Friday, Jun. 30, 1967
Grudging Go-Ahead
Western businessmen trying to set up subsidiaries in Japan are sometimes reminded of the welcome that Commodore Perry got there in 1853. "Our policy," whispered one wary Japanese at the time, "shall be to evade any definite answer to their requests, while at the same time maintaining a peaceful demeanor." For years, the U.S. and other nations have urged Japan to relax restrictions on foreign investments; for years, the Japanese demurred on grounds that their struggling industries would fall to outside control.
Now, however, Western capital has got a grudging go-ahead. The Japanese government has adopted a program of "capital liberalization" under which it promises to open "a considerable number of fields" to foreign companies. "The government," says the Finance Ministry's Yusuke Kashiwagi, who drew up the program, "has now given its word that it will liberalize as much as possible, and when the Japanese government gives its word, it always keeps it. Look at our record."

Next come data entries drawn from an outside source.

"C", "C"], "cartesian_positions_angstrom": [[4.075, 6.943, -14.552], [4.077, 1.601, -14.551], [0.286, 3.354, -14.51], [0.286, 8.695, -14.508], [2.83, 10.532, -14.51], [2.828, 5.19, -14.506], [0.291, 0.662, -13.13], [2.829, 7.885, -13.124], [0.284, 6.007, -13.125], [2.835, 2.544, -13.122], [4.074, 9.616, -12.98], [4.078, 4.272, -12.977], [2.514, 5.191, -11.841], [0.613, 3.363, -11.847], [0.604, 8.708, -11.844], [2.512, 10.526, -11.834], [1.559, 1.602, -11.657], [1.554, 6.945, -11.657], [2.505, 10.102, -9.07], [0.008, 6.55, -9.071], [0.001, 2.982, -9.069], [3.772, 1.473, -9.063], [3.767, 5.034, -9.059], [3.768, 8.589, -9.066], [2.503, 2.974, -9.06], [0.004, 10.118, -9.072], [1.256, 5.031, -9.06], [1.255, 1.464, -9.065], [1.256, 8.592, -9.066], [2.506, 6.546, -9.062], [-0.005, 7.14, -8.15], [3.773, 0.873, -8.146], [3.764, 4.429, -8.142], [3.773, 7.994, -8.146], [2.506, 3.575, -8.146], [2.513, 0.021, -8.143], [1.256, 0.876, -8.147], [-0.008, 3.582, -8.144], [2.516, 7.139, -8.143], [-0.002, 0.023, -8.146], [1.251, 4.432, -8.141], [1.256, 7.992, -8.144], [3.775, 8.906, -6.92], [3.772, 5.349, -6.918], [-0.002, 9.788, -6.92], [2.517, 9.786, -6.922], [-0.006, 2.665, -6.92], [-0.002, 6.227, -6.921], [1.256, 5.346, -6.919], [1.255, 1.783, -6.917], [2.512, 2.666, -6.918], [3.77, 1.785, -6.918], [2.513, 6.229, -6.915], [1.257, 8.906, -6.917], [-0.003, -0.002, -5.661], [3.772, 8.013, -5.659], [3.772, 4.45, -5.661], [2.514, 3.56, -5.66], [2.512, 7.122, -5.658], [-0.002, 7.122, -5.664], [1.255, 8.014, -5.659], [2.514, -0.0, -5.662], [1.254, 0.889, -5.66], [-0.004, 3.561, -5.661], [1.256, 4.452, -5.66], [3.775, 0.89, -5.661], [2.515, 6.23, -4.404], [-0.002, 9.79, -4.405], [2.517, 2.67, -4.403], [3.774, 5.341, -4.403], [2.516, 9.791, -4.403], [5.034, 2.67, -4.404], [1.258, 8.903, -4.404], [3.775, 8.902, -4.4], [-0.003, 6.231, -4.405], [3.776, 1.781, -4.404], [1.256, 5.341, -4.402], [1.258, 1.78, -4.403], [0.0, 7.121, -3.147], [3.777, 4.451, -3.147], [0.0, 0.0, -3.147], [3.777, 8.011, -3.147], [0.0, 3.561, -3.147], [3.777, 0.89, -3.147], [2.518, 7.121, -3.147], [1.259, 4.451, -3.147], [2.518, 0.0, -3.147], [1.259, 8.011, -3.147], [2.518, 3.561, -3.147], [1.259, 0.89, -3.147], [1.259, 8.902, -1.888], [0.0, 6.231, -1.888], [1.259, 1.78, -1.888], [0.0, 9.792, -1.888], [1.259, 5.341, -1.888], [0.0, 2.67, -1.888], [3.777, 8.902, -1.888], [2.518, 6.231, -1.888], [3.777, 1.78, -1.888], [2.518, 9.792, -1.888], [3.777, 5.341, -1.888], [2.518, 2.67, -1.888], [2.518, 0.0, -0.629], [1.259, 8.011, -0.629], [2.518, 3.561, -0.629], [1.259, 0.89, -0.629], [2.518, 7.121, -0.629], [1.259, 4.451, -0.629], [0.0, 0.0, -0.629], [3.777, 8.011, -0.629], [0.0, 3.561, -0.629], [3.777, 0.89, -0.629], [0.0, 7.121, -0.629], [3.777, 4.451, -0.629], [3.777, 1.78, 0.629], [2.518, 9.792, 0.629], [3.777, 5.341, 0.629], [2.518, 2.67, 0.629], [3.777, 8.902, 0.629], [2.518, 6.231, 0.629], [1.259, 1.78, 0.629], [0.0, 9.792, 0.629], [1.259, 5.341, 0.629], [0.0, 2.67, 0.629], [1.259, 8.902, 0.629], [0.0, 6.231, 0.629], [0.0, 3.561, 1.888], [3.777, 0.89, 1.888], [0.0, 7.121, 1.888], [3.777, 4.451, 1.888], [0.0, 0.0, 1.888], [3.777, 8.011, 1.888], [2.518, 3.561, 1.888], [1.259, 0.89, 1.888], [2.518, 7.121, 1.888], [1.259, 4.451, 1.888], [2.518, 0.0, 1.888], [1.259, 8.011, 1.888], [1.259, 5.341, 3.147], [0.0, 2.67, 3.147], [1.259, 8.902, 3.147], [0.0, 6.231, 3.147], [1.259, 1.78, 3.147], [0.0, 9.792, 3.147], [3.777, 5.341, 3.147], [2.518, 2.67, 3.147], [3.777, 8.902, 3.147], [2.518, 6.231, 3.147], [3.777, 1.78, 3.147], [2.518, 9.792, 3.147], [2.521, 0.001, 4.401], [3.773, 4.447, 4.402], [1.254, 8.01, 4.4], [3.781, 0.89, 4.403], [0.003, -0.001, 4.404], [5.03, 7.122, 4.403], [3.774, 8.017, 4.405], [2.512, 3.56, 4.403], [-0.003, 3.559, 4.406], [1.261, 0.89, 4.404], [1.253, 4.452, 4.406], [2.516, 7.125, 4.402], [3.77, 5.342, 5.658], [3.773, 8.902, 5.664], [-0.006, 6.236, 5.664], [2.515, 9.794, 5.659], [1.26, 8.897, 5.66], [3.778, 1.776, 5.664], [1.252, 5.343, 5.663], [0.001, 9.788, 5.659], [2.512, 6.235, 5.659], [-0.002, 2.672, 5.664], [2.518, 2.67, 5.664], [1.257, 1.779, 5.663], [3.778, 4.451, 6.92], [0.0, 7.13, 6.921], [2.518, 7.124, 6.922], [3.776, 8.009, 6.919], [3.768, 0.884, 6.923], [2.51, 0.001, 6.921], [1.26, 4.447, 6.923], [-0.008, 0.002, 6.919], [2.521, 3.565, 6.922], [1.26, 8.008, 6.919], [1.252, 0.882, 6.919], [-0.001, 3.565, 6.923], [3.78, 5.363, 8.146], [0.002, 6.216, 8.143], [3.774, 8.918, 8.145], [1.258, 5.359, 8.151], [2.518, 6.211, 8.15], [2.515, 9.769, 8.145], [-0.006, 9.773, 8.146], [3.773, 1.797, 8.149], [2.514, 2.648, 8.146], [1.255, 8.92, 8.147], [5.029, 2.653, 8.15], [1.252, 1.795, 8.149], [-0.008, 6.814, 9.059], [3.781, 4.767, 9.069], [2.526, 6.806, 9.068], [1.253, 4.758, 9.068], [3.766, 8.324, 9.066], [3.776, 1.204, 9.065], [2.517, 10.364, 9.066], [1.265, 8.323, 9.066], [5.027, 3.25, 9.066], [2.528, 3.244, 9.073], [5.018, 10.368, 9.075], [1.256, 1.197, 9.066], [3.88, 7.194, 11.738], [3.879, 1.85, 11.741], [2.936, 3.614, 11.917], [4.825, 0.094, 11.921], [4.82, 5.432, 11.928], [2.938, 8.954, 11.932], [1.365, 4.524, 13.054], [1.362, 9.866, 13.057], [0.121, 2.792, 13.202], [2.607, 6.253, 13.208], [0.123, 8.135, 13.208], [2.61, 0.912, 13.209], [2.611, 3.605, 14.585], [0.116, 0.102, 14.588], [0.119, 5.442, 14.59], [2.609, 8.948, 14.592], [1.363, 1.854, 14.631], [1.364, 7.194, 14.634], [3.88, 9.87, 16.054], [3.879, 4.527, 16.052], [2.645, 6.272, 16.032], [2.643, 0.932, 16.032], [0.081, 8.123, 16.029], [0.082, 2.782, 16.027], [2.645, 8.942, 17.514], [2.645, 3.602, 17.512], [0.076, 0.117, 17.515], [0.076, 5.457, 17.516], [3.88, 7.2, 17.497], [3.879, 1.86, 17.496], [1.361, 9.871, 18.932], [1.361, 4.53, 18.932], [0.105, 8.128, 18.955], [0.105, 2.787, 18.954], [2.621, 6.272, 18.956], [2.621, 0.931, 18.956], [2.621, 8.942, 20.366], [2.621, 3.601, 20.366], [0.106, 0.118, 20.368], [0.106, 5.458, 20.367], [1.36, 7.202, 20.39], [1.36, 1.861, 20.39], [3.878, 9.873, 21.826], [3.879, 4.533, 21.825], [2.647, 6.275, 21.806], [2.646, 0.934, 21.806], [0.077, 8.13, 21.809], [0.077, 2.79, 21.808], [2.64, 8.949, 23.291], [2.641, 3.609, 23.289], [0.075, 0.117, 23.296], [0.075, 5.457, 23.298], [3.877, 7.205, 23.27], [3.877, 1.864, 23.269]]}, "structure_relaxed_in_r2scan": {"lattice_angstrom": [[5.035, 0.0, 0.0], [0.0, 10.682, 0.0], [2.32, 2.943, 39.294]], "species": ["C", "C", "Mo", "Mo", "Mo", "Mo", "Mo", "Mo", "Mo", "Mo", "C", "C", "Mo", "Mo", "Mo", "Mo", "C", "C", "H", "H", "H", "H", "H", "H", "H", "H", "H", "H", "H", "H", "C", "C", "C", "C", "C", "C", "C", "C", "C", "C", "C", "C", "C", "C", "C", "C", "C", "C", "C", "C", "C", "C", "C", "C", "C", "C", "C", "C", "C", "C", "C", "C", "C", "C", "C", "C", "C", "C", "C", "C", "C", "C", "C", "C", "C", "C", 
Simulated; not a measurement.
{"material": "Fd-3m NdMg₂(100) on Pbam PbZrO₃(001)", "family": "metals on semiconductors and insulators", "design": {"substrate": "PbZrO3", "film": "NdMg2", "fit": 1}, "method": "One abrupt interface between two stoichiometric slabs in vacuum, at 0 K, with the film strained to the substrate. Indices are on the axes of each space group's standard setting. Each crystal was relaxed beforehand in r²SCAN+rVV10 in VASP. The learned potential PET-MAD ranked its faces and endings, and with D3 chose the arrangement, and but for magnetic metals and some other magnets set the film's thinning and inner displacements and each slab's far face, which DFT holds as they are. r²SCAN+rVV10 in our DFT code (PAW, 480 eV, dipole correction) relaxed up to 6 Å on each side of the interface, and the same atoms of each slab alone, for up to three pairs of endings. The values are those of the pair with the highest work of separation less the cost of its two cuts, which is the potential's less what the bare slabs gain in DFT. Band edges are those of the unstrained bulk crystals in HSE06, plus any spin–orbit shift from r²SCAN in VASP, lined up by the atoms' potentials in each slab's middle, and followed to the interface along any field there.", "check_against_measurements": {"summary": "The barriers were compared with published measurements on 249 pairs, whatever face was measured and with a pair's two barriers related by its measured gap, and were 0.45 eV off for electrons and 0.53 for holes (root mean square), with the largest misses on wide gaps. Their differences between two substrates under one metal beat predicting none, though for electrons only narrowly without the gaps of over 5 eV, but those between two metals on one substrate didn't: they were 0.44 eV off against 0.38, though 70% of those measured at 0.2 eV or more had the right sign. 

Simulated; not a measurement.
{"formula": "Ta2PtCu", "space_group": "Pmm2", "property": "optical response and colour of a metal", "method": {"name": "r²SCAN", "program": "dft", "known_error": "In our tests on 21 metals, its reflectance near 633 nm missed the measured one by 4 percentage points in the median, but by 19 to 28 in copper, TiN and AuAl₂, and in an earlier test by 38 in VN."}, "notes": ["The spectrum is that of independent particles, without local fields or spin–orbit coupling. The free electrons' damping isn't calculated, but taken as 0.1 eV. The transitions between bands are smeared by 0.1 eV, and their lifetimes, which would smooth peaks and dips, are left out.", "A reflectance is a flat surface's at normal incidence, and the colour is that of its mirror reflection in daylight. They and ε are means over polarisations. The film is free-standing and has that mean ε, and the sunlight is AM1.5G. The sphere is far smaller than the wavelength, and a value for a range is a mean over photon energy. The dip is the lowest clear local minimum from 390 to 750 nm, and its place is only rough.", "r²SCAN puts the filled d bands of Cu too high, so any transitions from them begin too low, in a true metal by some tenths of an eV.", "The lowest plasmon is taken as the first energy at which ε₁ rises through zero with an ε₂ under 2, or under 5 if that zero is sharp. The strongest peak of energy loss can lie far higher. Over 8 eV ε₁ often grazes zero, so the plasmon can be many eV wide, and another zero could have counted. Its energy hasn't been tested against measurement."], "structure": {"cell": {"a": 3.141, "b": 3.421, "c": 5.887}, "sites": [["Ta", "1a", 0, 0, 0], ["Ta", "1d", 0.5, 0.5, 0.2945], ["Pt", "1a", 0, 0, 0.5371], ["Cu", "1d", 0.5, 0.5, 0.774]], "relaxed_in": "r²SCAN", "starting_structure": "a calculated one from the Alexandria database"}, "values": {"unscreened_plasma_energy_of_free_electrons_eV": 3.38, "least_unscreened_plasma_energy_over_polarisations_eV": 2.51, "polarisation_of_plasmon_and_onset": "along b", "lowest_plasmon_eV": 16.86, "interband_onset_eV": null, "reflectance_percent": {"450 nm": 53, "550 nm": 50, "633 nm": 50, "650 nm": 50}, "permittivity_at_633_nm": {"ε1": 8.3, "ε2": 22}, "dip_in_reflectance": {"wavelength_nm": 500, "reflectance_percent": 49}, "interband_ε2": {"0.5 eV": 63, "0.75 eV": 44, "1 eV": 29, "1.25 eV": 29, "1.5 eV": 23, "2 eV": 22, "3 eV": 21, "5 eV": 14}, "colour_CIELAB": {"L*": 76, "a*": 2, "b*": -2, "C*": 3}, "sunlight_absorbed_by_an_opaque_piece_percent": 45, "daylight_through_a_10_nm_film_percent": 22, "width_of_hyperbolic_range_eV": 0.0, "absorption_of_a_small_sphere_in_water_um2_per_um3": {"400 to 700 nm": 10, "700 to 1350 nm": 5.0}, "mean_interband_ε2_from_800_to_2500_nm": 35}, "ground_state": {"method": "r²SCAN", "program": "dft", "energy_above_hull_meV_per_atom": 87, "magnetic_order": "none"}, "notes_on_the_results": {"notes": ["The free electrons' plasma energy is 3.38 eV (3.5 along a, 3.9 along b and 2.5 along c). The plasmon is given for light polarised along b, where the crystal conducts best. That polarisation's ε₁ first rises through zero at 1.35 eV, but with an ε₂ of 21 that is too damped to count as a plasmon. The lowest zero that is sharp, or has little loss, is the plasmon at 16.86 eV.", "For light polarised along b, the ε₂ of the transitions between bands is already over 1 at 0.3 eV, the lowest energy that is looked at, so no onset is given. A clear window, in which it stays under 1 just above the plasmon, is looked for only where the plasmon lies under 5 eV.", "At 633 nm, depending on the polarisation, it reflects 50% along a, 56% along b and 46% along c, a contrast of 10 points.", "The absorption of a small sphere of it in water has no strong, clear peak between 0.5 and 5 eV, but rises to 39 μm² per μm³ by 5 eV. The sphere's plasmon needs ε₁ near −3.5 and a small ε₂.", "From 3.13 eV to 4.93 eV, ε₁ is negative for one polarisation and positive for another, and that is the widest of several such stretches. But to count as hyperbolic it has to be larger in size than ε₂ in both, and no such range is 0.05 eV wide. Within that stretch it comes nearest at 3.60 eV, where ε is −4.6 + 16i along a, 0.19 + 11i along b and 4.8 + 18i along c."]}, "run_times": {"this_property": ["r²SCAN single point with independent-particle optics (4 atoms, 900 k-points, 450-point k-mesh for the optics, 68 bands, k·p interpolation between the k-points): 85 s on 4 vCPUs (Intel Xeon)."]}}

As far as most Western businessmen are concerned, the record--in the broader sense--is hardly encouraging. Only a handful of U.S. companies have significant operations in Japan. Since the war, other hopefuls have been kept at arm's length with a tangle of capital regulations, bureaucratic delays, and impossible conditions. When Texas Instruments Inc. last year asked permission to set up a subsidiary to make integrated circuits, the government said O.K.--as long as it went fifty-fifty with a Japanese firm, agreed to limits on production and sales, and handed over valuable patents to other Japanese manufacturers. Naturally, Texas Instruments refused.
Hardship Case. Japan has always excused such policies by pleading "special hardships" involved in nursing its war-shattered industrial base back to health. But the pleas sound hollow now that Japan is the world's sixth-ranked industrial nation. And since Japan in 1964 joined the prestigious Organization for Economic Cooperation and Development, the 23-member OECD "club" has made it clear that the Japanese should begin reciprocating in the international exchange of capital.
The new program is not likely to bring any rush of foreign capital. The first step, which takes effect next month, raises the limit on outside investment in existing Japanese companies from 15% to a still meager 20%. As far as new ventures go, non-Japanese capital will be allowed a 100% interest in 17 industries such as cement, steel and shipbuilding--areas in which Japanese firms are almost unchallengeable. In 33 other fields, including cameras, watches and plate glass, outsiders will be permitted up to a 50% interest, as long as control stays with Japanese partners.